I woke up at 2:00 a.m. to shoot the lunar eclipse, and learned a few things:
Batteries fade quickly in cold temperatures. I can’t complain because I got off plenty of shots, but the night’s shooting did end with a blinking red battery light indicator.
Gloves are your friend. It’s cold at night in mid-December. And the wind only makes it colder.
I’m paying the Tripod Tax. It’s a photography truism, and I finally ran up against it. I own a cheap-o $35 Best Buy tripod. And it can’t support my camera and long lens at an extreme angle in the wind without compromising the pictures.
The 10 second timer is your friend. I found that after pushing the shutter button, the camera would take 5 or 6 seconds to settle back down. Like I said, the tripod is a cheap piece of crap. With the 10 second delay, it was much better settled before the exposure is taken.
Remember the ISO. I was having a tough time getting a shorter exposure time. Stupid me was about 3/4 of the night into shooting before it dawned on me to raise the ISO past 200. Once I got it to 800 and even 1600, the shutter speed was almost manageable with the tripod.

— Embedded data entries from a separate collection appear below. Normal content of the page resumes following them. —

DFT results

[GGA-PBEsol] zinc blende BP (space group F-43m, no. 216): hole eff. mass (directional harmonic avg.) = 0.279 m0
[GGA-PBE] Fe3TlTe3 (space group P63/m, no. 176), +1.6% uniaxial strain parallel to [0001]: net magnetization = 0.89 μB per atom
[GGA-PBE] AlN (space group F-43m, no. 216), -0.8% equibiaxial strain in (110): volume per atom = 10.5 Å3/atom; vs measured: unstrained AlN (P63mc): volume 10.43 Å³/atom (diffraction)
[BLYP] W2CrOsO12 (space group Imm2, no. 44): formation energy per atom = -1.84 eV atom⁻¹
[PET-OMat-S (machine-learned potential)] CuI, atomically thin sheet, in-plane uniaxial ε = +1.5%, ⊥ shortest lattice translation: E_strain = 0.902 meV/atom, in-plane uniaxial stress (+ tensile, − compressive) = 0.450 N/m
[LAK] W3MoSe5Te3 (space group P3m1, no. 156) (remark: doubtful: it includes the strain energy of another functional's geometry): formation energy per atom = -0.30 eV atom⁻¹
[GGA-PBE] ZnReS4 (space group P2/m), at 12 GPa: electronic density of states near the Fermi level (within about 0.2 eV) = 0.443 states/eV per atom
[GGA-PBE] Ni2Ge (space group P63/mmc): volume per atom = 11.9 Å3/atom
[LDA] LiIO3 (space group P63), +3% uniaxial strain along [0001]: volume per atom = 12.3 Å3/atom; vs measured: unstrained LiIO3 (P63): volume 13.44 Å³/atom (diffraction)
[LDA] WTiS3Se (space group P3m1, no. 156), P = 3 GPa: electronic density of states near the Fermi level (within about 0.2 eV) = 0.290 states/eV per atom
[GGA-PBEsol] As2Te3, atomically thin sheet: mean nearest-neighbour distance = 2.598 Å, thickness t measured between outermost atomic centres = 3.203 Å, a-axis length = 4.272 Å, lattice parameter b = 12.92 Å, average nearest-neighbor distance at the 2-coordinate Te site = 2.660 Å
[GGA-PBEsol] HgMnF4 (space group P-43m, no. 215): volume per atom = 18.4 Å3/atom
[GGA-PBEsol] YGaAl2N4 (space group Cm, no. 8): volume per atom = 12.4 Å3/atom
[PET-MAD-S 1.6 (machine-learned potential)] In8N7As (space group Cm, no. 8), +1% equibiaxial strain in (100): volume per atom = 17.0 Å3/atom
[rigid-ion Morse (force field)] SnGeSi4O12 (space group C2, no. 5), -1% equibiaxial strain in (001): E_strain = 0.696 meV/atom, mean in-plane stress σ∥ (positive = tensile) = -0.768 GPa
[r²SCAN] ZnTe (space group P63/mmc, no. 194): electronic density of states near the Fermi level (within about 0.2 eV) = 0.234 states/eV per atom, average Fermi velocity = 5.481 10⁵ m/s
[SevenNet-0 (machine-learned potential)] Si2GeO6 (space group C2), +3.6% biaxial strain in the (001) plane: E_strain = 7.414 meV/atom, mean in-plane stress σ∥ (positive = tensile) = 2.285 GPa
[PET-OMAD-S (machine-learned potential)] Pb2SSe (space group Pmm2, no. 25), P = 1.5 GPa (remark: doubtful: it includes the strain energy of another functional's geometry): enthalpy with the P4/nmm phase taken as zero = 3.98 meV/atom
[LDA] GaAl2N3 (space group Immm, no. 71): volume per atom = 8.5 Å3/atom
[GGA-PBE] Mo4S3Se3Te2 (space group P3m1) (remark: doubtful: the gap is so narrow that the bands may be inverted): hole eff. mass (directional harmonic avg.) = 0.934 m0
[GGA-PBEsol] Ga6P5As (space group P3m1, no. 156), under +4.5% shear between [0001] and [1-100]: computed bandgap = 0.92 eV
[GGA-PBE] tetragonal Mn2Sb (space group P4/nmm): a-axis length = 3.910 Å, length of lattice vector c = 13.06 Å, density ρ = 7.703 g/cm3, mean nearest-neighbour distance = 2.691 Å; vs measured: a = 4.09, c = 6.57 Å (C38 type), density 7 g/cm³ (tetragonal, 298 K)
[GGA-PBEsol] Rb3CrBr6 (space group I4/mmm): formation energy per atom = -1.41 eV atom⁻¹
[GGA-PBE] SiGe (space group P63/mmc): formation energy per atom = 0.35 eV atom⁻¹
[GGA-PBE] Mn2PI (space group Cm, no. 8): electronic density of states near the Fermi level (within about 0.4 eV) = 0.424 states/eV per atom, largest local spin magnetic moment μ_spin = 3.654 μ_B
[rVV10] Hf5C2N3 (space group R-3m): electronic density of states near the Fermi level (within about 0.2 eV) = 0.222 states/eV per atom
[r²SCAN] HfZrSn2O8 (space group I-4) (remark: doubtful): hole eff. mass (directional harmonic avg.) = 2.109 m0
[MACE-MPA-0 (machine-learned potential)] HfNbTiO6 (space group Imm2, no. 44): volume per atom = 10.4 Å3/atom
[GGA-PBEsol] Heusler VCo2Si: electronic density of states near the Fermi level (within about 0.2 eV) = 1.166 states/eV per atom, average Fermi velocity = 1.818 10⁵ m/s, spin polarization P close to the Fermi level = 15.88 %, largest local spin magnetic moment μ_spin = 0.975 μ_B
[PBE+D3(BJ)] Sn3S5Se (space group P3m1, no. 156): volume per atom = 22.9 Å3/atom
[GGA-PBEsol] TbCdAs (space group P-6m2, no. 187): volume per atom = 22.5 Å3/atom
[GGA-PBEsol] ScFeAl2O6 (space group P-3m1, no. 164) (remark: not the ground state): net magnetization = 0.50 μB per atom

Ambient light is a pain in the butt at night. I live on a street corner that comes complete with a street light on it. I set up my tripod behind my car to block as much of that light as possible. I’m just grateful that the neighbor’s Christmas lights on their front lawn turned off before I went outside.
I love live view. Never thought I’d say that, but it’s key in focusing on the moon. Going to live view and looking at the scene in 10x magnification helped me manually focus better than I ever could through the viewfinder. It also showed me how pathetically awful my tripod was. I took my shots with a 10 second delay. After pushing the shutter button, I could see the camera settling down for the next 5 or 6 seconds, via the moon moving up the screen in live view.
Taking a picture of the eclipsing moon is hard. The bright part of the moon is many stops brighter than the orange/rusty part. You could take two exposures and sandwich them together, or even exposure bracket the thing. I didn’t trust my tripod enough for that, though.
Did I mention how bad my tripod is? Really, it was so bad that I left the lens stabilization on to help counteract some of the movement.
I miss my remote release. The one I have for my Canon XTi doesn’t work with the 60D. Also, I’m tired of the infrared being on the front of the camera. I don’t want to reach around my camera to set off the shutter. So my next shutter release will be cabled. I also want to try to do star trails with that.